Please keep in mind that:

  • I'm looking for a solution which would also work inside a script and a function.
  • I know there's "pickle" but I refuse to use more than one line of code for something as mundane as a simple 'save' and/or 'load' command.
  • I know there's "savemat" and "loadmat" available from scipy, but I would like to migrate completely, i.e., do not work with mat files but with numpy arrays.

Thanks in advance for all your help.

[1] BTW: how do people working with ipython save and load a set of numpy arrays easily? After hours of googling I cannot seem to find a simple and straightforward solution for this daily task.

回答1:

If I save this as load_on_run.py:

import argparse
import numpy as np
if __name__=='__main__':
    parser = argparse.ArgumentParser()
    parser.add_argument('-l','--list', help='list variables', action='store_true')
    parser.add_argument('filename')
    __args = parser.parse_args()
    data = np.load(__args.filename)
    locals().update(data)
    del parser, data, argparse, np
    if __args.list:
        print([k for k in locals() if not k.startswith('__')])
    del __args

And then in ipython I can invoke it with %run:

In [384]: %run load_on_run testarrays.npz -l
['array2', 'array3', 'array4', 'array1']
In [385]: array3
Out[385]: array([-10,  -9,  -8,  -7,  -6,  -5,  -4,  -3,  -2,  -1])

It neatly loads the arrays from the file into the ipython workspace.

I'm taking advantage of the fact that magic %run runs a script, leaving all functions and variables defined by it in the main namespace. I haven't looked into how it does this.

The script just takes a few arguments, loads the file (so far only .npz), and uses the locals().update trick to put its variables into the local namespace. Then I clear out the unnecessary variables and modules, leaving only the newly loaded ones.

I could probably define an alias for %run load_on_run.
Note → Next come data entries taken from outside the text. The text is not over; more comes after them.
Mo 2.805 4.299 0.037
Mo 5.139 6.45 0.021
Mo 2.483 7.199 0.047
Mo 7.412 8.558 0.043
Mo -0.43 10.704 0.035
Mo 8.191 0.479 0.122
Mo 2.981 1.723 0.098
Mo 7.764 5.884 0.101
Mo -0.082 7.787 0.053
Mo 2.131 9.86 0.145
Mo 4.423 0.003 2.165
Mo 9.404 1.391 2.209
Mo 6.763 2.109 2.227
Mo 4.173 2.737 2.232
Mo 1.483 3.436 2.212
Mo 9.177 4.115 2.226
Mo 6.546 4.801 2.21
Mo 3.908 5.478 2.184
Mo 1.248 6.142 2.236
Mo 8.942 6.817 2.199
Mo 6.268 7.528 2.173
Mo 3.667 8.177 2.222
Mo 1.019 8.883 2.217
Mo 8.718 9.525 2.177
Mo 6.051 10.26 2.184
Mo 1.71 0.734 2.261
Mo 8.226 0.385 4.428
Mo 5.591 1.052 4.445
Mo 2.935 1.719 4.443
Mo 7.994 3.092 4.434
Mo 2.699 4.443 4.438
Mo 7.733 5.82 4.439
Mo 5.089 6.489 4.433
Mo 2.462 7.17 4.435
Mo -0.191 7.847 4.443
Mo 7.489 8.541 4.422
Mo 4.873 9.197 4.439
Mo 2.219 9.886 4.448
Mo -0.439 10.586 4.45
Mo 0.276 2.435 4.476
Mo 5.34 3.778 4.459
Mo 0.053 5.141 4.464
Mo 4.412 0.024 6.622
Mo 6.535 4.767 6.647
Mo 1.039 8.88 6.625
Mo 1.715 0.742 6.7
Mo 9.407 1.404 6.722
Mo 6.774 2.061 6.697
Mo 4.123 2.747 6.69
Mo 1.475 3.439 6.675
Mo 9.159 4.15 6.714
Mo 3.858 5.494 6.663
Mo 1.25 6.145 6.706
Mo 8.936 6.876 6.654
Mo 6.332 7.508 6.679
Mo 3.662 8.164 6.683
Mo 8.714 9.569 6.68
Mo 6.06 10.209 6.673
Mo 5.131 6.45 8.745
Mo 8.307 0.395 8.847
Mo 2.999 1.628 8.766
Mo 5.224 3.869 8.838
Mo -0.007 5.105 8.808
Mo -0.24 7.86 8.822
Mo 4.875 9.329 8.81
Mo 2.245 9.908 8.75
Mo 5.684 1.047 8.851
Mo 0.208 2.493 8.934
Mo 7.901 3.144 8.913
Mo 2.583 4.339 8.929
Mo 2.507 7.257 8.923
Mo 7.382 8.575 8.947
Mo -0.366 10.392 8.889
Mo 7.682 5.747 9.03
O 1.892 2.714 10.028
O 9.386 6.358 10.313
O 9.949 0.711 10.353
O 6.396 2.965 10.446
O 4.041 6.921 10.501
Si 1.189 8.833 10.791
Si 4.145 5.307 10.882
O 6.921 8.352 10.859
Si 6.762 4.486 11.151
O 2.615 4.987 11.411
O 1.747 9.966 11.841
O 5.336 4.931 11.945
Si 9.8 6.64 11.898
O 0.674 7.714 11.899
Si 9.761 0.606 11.991
Si 7.495 8.588 12.34
O 8.901 1.904 12.362
O 7.809 4.286 12.425
O 0.142 5.25 12.445
O 8.215 10.04 12.375
Si 1.663 4.703 12.688
O 8.535 7.337 12.655
O 0.778 0.718 12.835
O 1.738 3.131 13.018
O 4.018 9.967 13.046
Si 8.256 3.017 13.337
Si 2.426 10.191 13.278
O 6.348 8.691 13.486
Si 1.687 1.682 13.736
O 3.08 0.848 13.806
O 6.9 2.284 13.828
H 6.096 2.804 13.904
O 2.313 5.515 13.906
Si 5.064 9.402 14.154
O 1.923 9.123 14.416
O 9.263 3.395 14.573
O 4.295 8.289 15.051
O 5.376 10.692 15.08
O 1.05 1.949 15.211
Si 2.279 5.359 15.509
O 5.18 2.392 15.575
Si 2.77 8.369 15.595
Si 10.389 3.142 15.743
O 3.652 4.602 15.93
Si 6.176 1.125 15.992
O 0.967 4.491 15.956
O 2.226 6.897 16.027
O 7.658 1.607 16.39
Si 4.787 3.644 16.543
O 6.194 4.417 16.902
O 2.719 9.305 16.915
O 9.753 2.698 17.189
O 5.211 6.787 17.343
O 5.505 0.687 17.415
Si 8.633 1.593 17.663
O 0.288 9.863 17.684
O 9.28 0.13 17.871
O 4.197 3.006 17.905
Si 6.364 5.706 17.871
O 7.923 6.15 18.062
Si 1.841 9.996 18.065
O 3.109 0.685 18.352
Si 4.494 1.496 18.393
Si 9.333 10.033 18.644
Si 4.431 6.677 18.8
O 8.703 8.553 18.827
O 2.874 6.204 18.893
O 7.798 1.842 19.055
O 0.163 6.574 19.094
Si 8.899 6.972 19.109
O 5.551 5.562 19.32
O 4.649 8.103 19.484
O 2.121 9.25 19.451
O 5.225 1.567 19.832
Si 1.567 6.255 19.896
Si 6.765 1.145 20.119
O 5.843 10.389 20.122
O 9.771 10.691 20.073
O 8.332 6.68 20.589
O 1.387 4.851 20.687
Si 5.156 9.039 20.685
Si 2.269 8.911 21.011
O 1.942 7.324 21.061
O 6.302 8.258 21.509
O 3.772 9.295 21.53
O 7.127 1.645 21.602
Si -0.238 10.505 21.656
Si 7.337 7.038 21.792
O 1.131 9.669 21.858
Si 1.26 4.32 22.205
O 6.511 5.738 22.213
O 8.768 9.772 22.245
O 10.263 3.383 22.341
O 0.973 0.994 22.489
O 2.517 3.343 22.618
O 8.201 7.437 23.105
Si 7.415 1.551 23.168
Si 10.348 2.042 23.269
O 4.894 4.164 23.258
O 1.227 5.55 23.27
O 8.967 1.218 23.443
Si 5.763 5.468 23.603
Si 8.36 8.963 23.581
O 7.255 3.013 23.798
Si 3.559 3.502 23.844
O 6.458 0.498 23.939
O 4.828 6.692 24.056
O 7.027 9.365 24.406
O 9.652 9.102 24.556
O 3.983 2.224 24.747
O 0.486 2.546 24.744
O 4.334 9.105 24.726
Si 1.762 5.632 24.819
O 2.948 4.541 24.918
O 6.799 5.245 24.855
Si 5.639 10.071 24.902
O 2.439 7.119 25.049
Si 4.026 7.564 25.148
Si 7.244 3.739 25.219
O 0.478 5.073 25.706
O 8.662 3.578 25.998
O 6.078 3.065 26.146
Si 10.382 3.452 26.065
Si 9.776 9.015 26.133
Si 4.507 2.367 26.315
O 5.709 10.442 26.484
O 4.606 7.403 26.695
O 9.294 7.59 26.8
O 0.921 9.295 26.771
O 8.834 10.104 26.937
O 2.483 5.561 27.22
Mo 6.171 0.866 28.234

I can also imagine a script along these lines that lets you load variables with an import: from <script> import *.



回答2:

You could assign the values in the npz file to global variables:

import numpy as np

def spill(filename):
    f = np.load(filename)
    for key, val in f.iteritems():
        globals()[key] = val
    f.close()

This solution works in Python2 and Python3, and any flavor of interative shell, not just IPython. Using spill is fine for interactive use, but not for scripts since

  1. It gives the file the ability to rebind arbitrary names to arbitrary values. That can lead to surprising, hard to debug behavior, or even be a security risk.
  2. Dynamically created variable names are hard to program with. As the Zen of Python (import this) says, "Namespaces are one honking great idea -- let's do more of those!" For a script it is better to keep the values in the NpzFile, f, and access them by indexing, such as f['x'].